The Wrong Questions

Sometimes we ask the wrong questions.  

 

The man asked Jesus, What must I do to inherit eternal life?  

 

Unfortunately, Jesus answered the question the man asked, not the one he should have asked.

 

I was sitting on my screened porch early before sunrise. Late summer in the South can be July-hot, with early mornings both humid and warm. Cicadas sing their throaty songs. The 5am train whistles in the distance. The train tracks rock. Wisps of light dawn. The mockingbirds mock. I close my eyes as if to pray by centering, only not quite. Meditation, only not quite. A stillness, an absorption of the world around me, inviting Spirit to sit with me. I am not alone, am never alone, but I feel terribly lonely today, in the sense of feeling lonely while at home. Lonely in a beautiful, or perhaps Advent longing-manner, that way in which I feel God most deeply with me. I feel like living itself is to exist with and in God. Here, right here, right now, with each beat of my soul’s heart … is it that I am revealed, or is God revealed? I am not sure, but one or both follow in merger and acquisition.

 

Jesus answered the question the man asked. It was a bad question from the beginning.

 

What must I do?

 

Jesus told the man what he needed to do. Keep the commandments, which the man had done his whole life.
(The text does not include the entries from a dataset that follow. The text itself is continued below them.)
Learned estimates of DFT results (not simulated directly):

When a neutral N vacancy (Vac(N)) in HfV3N4 [#221] (N-rich conditions) is calculated with ML-r2SCAN, the ΔM_tot is 0.04 Bohr magnetons.
When a neutral Co vacancy (V(Co)) in SrCo3Ga2 [#191] (Co-rich conditions) is calculated with ML-r2SCAN, the ΔM_tot is -0.07 Bohr magnetons.
When a neutral Fe vacancy (V(Fe)) in Y2Cr2Fe6Ge5 [#44] (Fe-rich conditions) is calculated with ML-r2SCAN, the ΔM_tot is 1.87 Bohr magnetons.
We ran ML-r2SCAN on a neutral Sb vacancy (V(Sb)) in BaSrBiSbO6 [#216] (Sb-rich conditions) and found that its ΔM_tot is 0.98 Bohr magnetons.
We ran ML-r²SCAN+rVV10 on a neutral Ni vacancy in La2NiBi [Pnma] (Ni-rich) and found that its ΔM_tot is 0.01 Bohr magnetons.
When a neutral V vacancy in ScV6Ge6 [Amm2] (V-rich) is calculated with ML-r2SCAN, the ΔM_tot is 0.03 Bohr magnetons.
We ran ML-r2SCAN on a neutral Ti vacancy (V(Ti)) in Ti9S2 [#141] (Ti-rich conditions) and found that its ΔM_tot is 0.49 Bohr magnetons.
We ran ML-r2SCAN on a neutral Al vacancy (V(Al)) in LuRuAl4 [#15] (Al-rich conditions) and found that its ΔM_tot is 0.00 Bohr magnetons.
We ran ML-r2SCAN on a neutral N vacancy (V(N)) in ordered In0.5Al0.5N [#160] (N-rich conditions) and found that its ΔM_tot is 0.06 Bohr magnetons.
When a neutral Co vacancy (Vac(Co)) in YVCo2Sb2 [#31] (Co-rich conditions) is calculated with ML-r2SCAN, the ΔM_tot is 0.89 Bohr magnetons.
We ran ML-r²SCAN+U on a neutral O vacancy (Vac(O)) in TaVO5 [#85] (O-rich conditions) and found that its ΔM_tot is 2.00 Bohr magnetons.
When a neutral Mn vacancy (V(Mn)) in MnLa3 [#221] (Mn-rich conditions) is calculated with ML-r2SCAN, the ΔM_tot is 3.42 Bohr magnetons.
We ran ML-r²SCAN+rVV10 on a neutral Cu vacancy in CuS2 [P63/mmc] (Cu-rich) and found that its ΔM_tot is 0.00 Bohr magnetons.
We ran ML-r2SCAN on a neutral O vacancy (V(O)) in Sc6TlBiO12 [#148] (O-rich conditions) and found that its ΔM_tot is 0.00 Bohr magnetons.
When a neutral Pd vacancy (V(Pd)) in Pd2MgGa [#225] (Pd-rich conditions) is calculated with ML-r2SCAN, the ΔM_tot is 0.00 Bohr magnetons.
We ran ML-r2SCAN on a neutral Co vacancy (V(Co)) in TiCoSi [#62] (Co-rich conditions) and found that its ΔM_tot is -1.00 Bohr magnetons.
We ran ML-r2SCAN on a neutral Ge vacancy (V(Ge)) in Zr4GaGeB2 [#187] (Ge-rich conditions) and found that its ΔM_tot is -0.01 Bohr magnetons.
When a neutral Pb vacancy (V(Pb)) in Pb2ZrMnO6 [#107] (Pb-rich conditions) is calculated with ML-r2SCAN, the ΔM_tot is 0.01 Bohr magnetons.
When a neutral Fe vacancy in Ce2Fe3Si [P63/mmc] (Fe-rich) is calculated with ML-r2SCAN, the ΔM_tot is 1.27 Bohr magnetons.
When a neutral Fe vacancy (V(Fe)) in Ta4NbFe4 [#87] (Fe-rich conditions) is calculated with ML-r2SCAN, the ΔM_tot is -0.26 Bohr magnetons.
We ran ML-r²SCAN+U on a neutral B vacancy (V(B)) in Fe11BP2O23 [#156] (B-rich conditions) and found that its ΔM_tot is 0.64 Bohr magnetons.
We ran ML-r2SCAN on a neutral Zn vacancy in HfRh5Zn2 [I4/mmm] (Zn-rich) and found that its ΔM_tot is 0.01 Bohr magnetons.
When a neutral P vacancy (V(P)) in Y2PS2 [#12] (P-rich conditions) is calculated with ML-r²SCAN+rVV10, the ΔM_tot is 0.96 Bohr magnetons.
When a neutral H vacancy (V(H)) in LaO(OH) (lanthanum oxyhydroxide) [#11] (H-rich conditions) is calculated with ML-r2SCAN, the ΔM_tot is 0.88 Bohr magnetons.
We ran ML-r2SCAN on a neutral Ga vacancy (V(Ga)) in Mo2GaC [#194] (Ga-rich conditions) and found that its ΔM_tot is -0.01 Bohr magnetons.
When a neutral Ga vacancy (V(Ga)) in Ti2GaC [#194] (Ga-rich conditions) is calculated with ML-r2SCAN, the ΔM_tot is 0.00 Bohr magnetons.
When a neutral Pt vacancy (V(Pt)) in ZrCoPt [#62] (Pt-rich conditions) is calculated with ML-r2SCAN, the ΔM_tot is 0.11 Bohr magnetons.
We ran ML-r2SCAN on a neutral Ca vacancy (V(Ca)) in CaHf4(PO4)6 [#148] (Ca-rich conditions) and found that its ΔM_tot is 2.12 Bohr magnetons.
When a neutral Co vacancy (V(Co)) in Co2(PO4)(P2O7) [#15] (Co-rich conditions) is calculated with ML-r²SCAN+U, the ΔM_tot is 0.54 Bohr magnetons.
We ran ML-r2SCAN on a neutral Si vacancy (V(Si)) in ordered Sn0.875Si0.125O2 [#71] (Si-rich conditions) and found that its ΔM_tot is 0.36 Bohr magnetons.
We ran ML-r2SCAN on a neutral Ag vacancy in Ti2RuAgC [P4/mmm] (Ag-rich) and found that its ΔM_tot is 0.00 Bohr magnetons.
When a neutral Ti vacancy (V(Ti)) in BaTiF6 (barium hexafluorotitanate) [#12] (Ti-rich conditions) is calculated with ML-r²SCAN+U, the ΔM_tot is 0.49 Bohr magnetons.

ML-r2SCAN with hybrid band edges gives an a-Sr₀.₆B₀.₄O₀.₇₃N₀.₃₁ gate dielectric on GaN (remark: a learned potential made the glass; this method failed a lab check) an electron barrier of 1.46 eV. ML-DFT-r2SCAN predicts that the BiCa–a-HfO₂ interface (remark: a learned potential made the glass) has a unrelaxed work of separation of 2.01 J/m². ML-DFT-r2SCAN predicts that orthorhombic FeNiSn(001) surface [Cmcm] has a work function of 4.53 eV. ML-DFT-r2SCAN predicts that melt-quenched amorphous Hf₂₄.₂Y₇.₃Zr₃.₁O₆₅.₅ (remark: a learned potential made the glass) has a static dielectric constant of 19.8. ML-DFT-r2SCAN predicts that amorphous SiO2/HfO2 with an oxide layer of 50% Gd and 50% In (remark: a learned potential made the glass; this method failed a lab check; the HfO2 is largely crystalline) has a threshold shift of -0.289 V. ML-DFT-r2SCAN predicts that monoclinic Ba₂CaTeO₆ [P2₁/c] has an electronic permittivity by r2SCAN of 3.64. ML-r2SCAN+rVV10 gives melt-quenched amorphous Al₁₈.₆Ti₁₁.₇Hf₆.₂O₆₃.₆ (remark: a learned potential made the glass) a Young's modulus of 147 GPa. ML-r2SCAN+rVV10 with HSE06 band edges gives Fm-3m CaF2(110) on Amm2 KNbO3(010) a valence offset (film less substrate) of -2.36 eV. ML-DFT-r2SCAN gives orthorhombic Ti₁₀Co₅Mo₆Pd₃ [Amm2] a shear modulus of 72 GPa. ML-r2SCAN+rVV10 gives the interface between Pb(001) and rhombohedral trifluoride-structured AlF₃(11−20) (remark: this method failed a lab check) a work of separation of 0.20 J/m². ML-DFT-r2SCAN predicts that Ra2CuAsO4 [P21/c] has a hole mass of 3.5 m_e. ML-r2SCAN+rVV10 with HSE06 band edges predicts that Au(110)/ML ZrS₃ (remark: this method failed a lab check) has an electron barrier of 0.11 eV. ML-r2SCAN with hybrid band edges predicts that an a-Sm₂S₃ gate dielectric on InGaAs₂ (remark: a learned potential made the glass; this method failed a lab check; 4f levels left out) has an electron barrier of 1.66 eV. ML-DFT-r2SCAN predicts that orthorhombic CdRh₂O₄ [Pnma] (temperature: 300) has a mean lattice thermal conductivity with one isotope of each element at 300 K by the Boltzmann equation in r2SCAN of 8.6 W/(m K). ML-r2SCAN+rVV10 predicts that rhombohedral Cd₃Ga₂Te₆ [R3] has a bulk modulus of 31.5 GPa. ML-DFT-r2SCAN predicts that orthorhombic Na₃Ca₂BiO₆(001) surface [Fddd] (from the bulk band edges) has an ionization energy of 4.80 eV.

ML estimates for possibly hypothetical materials.

ML-r2SCAN+rVV10 with HSE06 band edges predicts that VS2/MoTe2 monolayer (remark: this method failed a lab check) has a Schottky barrier height for electrons of 1.30 eV.

ML-r2SCAN meta-GGA gives amorphous Sn51Te29Ag20 oxide (remark: a learned potential made the glass) a static dielectric constant ε_0 of 16.1.

ML-r2SCAN meta-GGA gives amorphous Ni80P11Co6Y3 (remark: a learned potential made the glass) a material density of 8.37 g cm⁻³.

ML-r2SCAN+D3 gives non-crystalline Se56S22Si12Ga10 (remark: a learned potential made the glass) an estimated band gap E_g excluding band-tail states of 1.72 eV.

ML-r2SCAN+rVV10 with HSE06 band edges predicts that Au(110)/MoSSe monolayer (S side down) (remark: this method failed a lab check) has a Schottky barrier height for electrons of 0.38 eV.

ML-r2SCAN meta-GGA gives NaInP (C2/m) a K_0 of 35.4 GPa.

ML-r2SCAN+rVV10 with HSE06 band edges gives Sn(100) on Ta3N5(011) (pseudobrookite structure) a Schottky barrier height for electrons of 0.00 eV.

ML-r2SCAN meta-GGA gives a neutral O vacancy in AgCaFeReO6 (Pmmm) (O-rich) a formation enthalpy of 3.56 eV.

ML-r2SCAN+rVV10 gives Ge at infinite dilution in rhombohedral Bi (R-3m) an E_sol relative to the pure solute element of 0.67 eV.

ML-r2SCAN with HSE06 band edges predicts that a cobalt atom occupying a sulfur lattice site in tetragonal thallium copper gallium sulfide TlCuGa2S4 (I-4) (remark: further charges may be stable) has an acceptor ionization energy (1−/0) of 1.22 eV.

ML-r2SCAN+rVV10 predicts that non-crystalline Ta0.82P0.18O2.25N0.17 (remark: a learned potential made the glass) has a material density of 6.71 g cm⁻³.

ML-r2SCAN meta-GGA predicts that hexagonal manganese iron boride MnFe6B4 (P-6m2) has a formation energy of -0.17 eV per atom.

ML-r2SCAN meta-GGA predicts that amorphous SiO2/HfO2 with an oxide layer of 50% La and 50% Gd, at 3.6×10¹⁴ cations/cm² (remark: a learned potential made the glass; this method failed a lab check; the HfO2 is largely crystalline) has a gate threshold voltage shift of -0.564 V.

ML-r2SCAN+rVV10 with HSE06 band edges predicts that Fm-3m Rh(110) on P-3m1 SrZn2As2(0001), fit 2 (remark: this method failed a lab check) has a Schottky barrier height for electrons of 0.57 eV.

ML-HSE06 hybrid DFT gives Dy12Ge5S28 (P1) an ε_inf of 6.68.

ML-r2SCAN meta-GGA gives monoclinic ErHfBiSO4 (Pc) (remark: without LO-TO splitting) a highest optical phonon frequency at Γ of 681 cm^-1.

Surrogate-model predictions for materials that may not exist (not first-principles results):

1. Sr0.5Pb0.5Zr0.75Hf0.25O3/NaSbO3 on KTaO3(001): an ML model of a dielectric-dependent hybrid + SOC (remark: this method failed a lab check) CBO (second layer relative to the first layer) -2.7 eV
2. a-Lu0.9Be0.1O1.45/GaN: ML-r2SCAN with hybrid band edges (remark: a learned potential made the glass; this method failed a lab check) conduction band offset (insulator relative to the semiconductor) 1.4 eV
3. P63/mmc Ru(10-10) on a P4/nmm PrOI(001) substrate: ML-r2SCAN+rVV10 (remark: this method failed a lab check) work of separation W_sep 0.7 J/m^2
4. amorphous Te65Ta27Bi8 oxide: ML-r2SCAN with HSE06's shift (remark: a learned potential made the glass; this method failed a lab check) estimated Tauc band gap 3.7 eV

trigonal KNa11Rh6F36 (space group #150) by ML-DFT (r2SCAN) => bulk modulus of elasticity 34 GPa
Values estimated by a neural network for materials that may not exist (not first-principles results)

When Sr2CuTaO6 (space group P-1) is calculated with ML-r2SCAN, the Poisson ratio is 0.32.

Compound	Functional	Remark	ΔE_v (film relative to the substrate) [eV]
Cr2O3(0001) on an Ag3PO4(100) substrate	ML-r²SCAN+rVV10 with HSE06 band edges	-	-0.28
SmSF(001) on an InGaP2(100) [zincblende (110)] substrate	ML-r²SCAN+rVV10 with HSE06 band edges	4f levels left out	-1.72
InSb(110) on a CuInSe2(101) substrate	ML-r²SCAN+rVV10 with HSE06 band edges	-	0.59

Sell, then, all you have and give the money to the poor, but this thing to do, this doing, was impossible for the man. He was terribly rich and it is terribly hard for a rich man to enter the kingdom. Especially by doing. When a person can imagine life only in terms of doing. The wrong question. What must I do?

 

The man should have asked, What must I be … come?

 

The zen buddhist walked up to the hot dog vendor and ordered, Make me One with Everything. One with everything, One with God. To be or not to be. That is the question. What (or who) must I be … come? Not, What must I do?

 

To Inherit.

 

One cannot inherit the kingdom of God. The action, inherit, is preceded by death; any consideration of death presupposes something happening in the future – that death. The kingdom of God is not future, not something you enter after life or following the event of death. The kingdom of God is present. It is right here, right now, in your midst. Among you. Not time-bound. You enter the kingdom today. As in, sitting on the screened porch, listening to cicadas and trains and mockingbirds, eyes closed, with prayer as abacus. With daily living and the people you choose to love as abacus. Portal, you enter the kingdom of God, for it exists right here, right now, not off in the future as emergent from the slog of some grave. Right here, right now. Breathe in, breathe out.

 

Eternal Life.

 

Eternity is neither time or space bound and transcends both. When I was a curious boy, and mercury-filled thermometers were still in use, I broke one open to experiment. I wore a simple gold ring in those days. I splayed a few drops of mercury onto the ring, and it permeated the gold. The ring turned silver. The kingdom of God permeates earthly elements of time and space and soul. Existing with God, and in God and through God. And God with and in and through me. Right here, right now, with each beat of my soul’s heart ….

 

I was sitting on the screened porch because my mother had died that week. She was a saint who lived long decades in eternity. During her life, she did much to inherit eternal life. Only, she inherited nothing. She loved God, or as she would have said, she loved Jesus, and the Jesus she loved permeated her soul like mercury on gold. With all her heart and soul and mind and strength, she loved. What did she do to receive this faith? Nothing. She did absolutely nothing. Except be.

 

What must I do?

 

Sometimes we ask the wrong questions.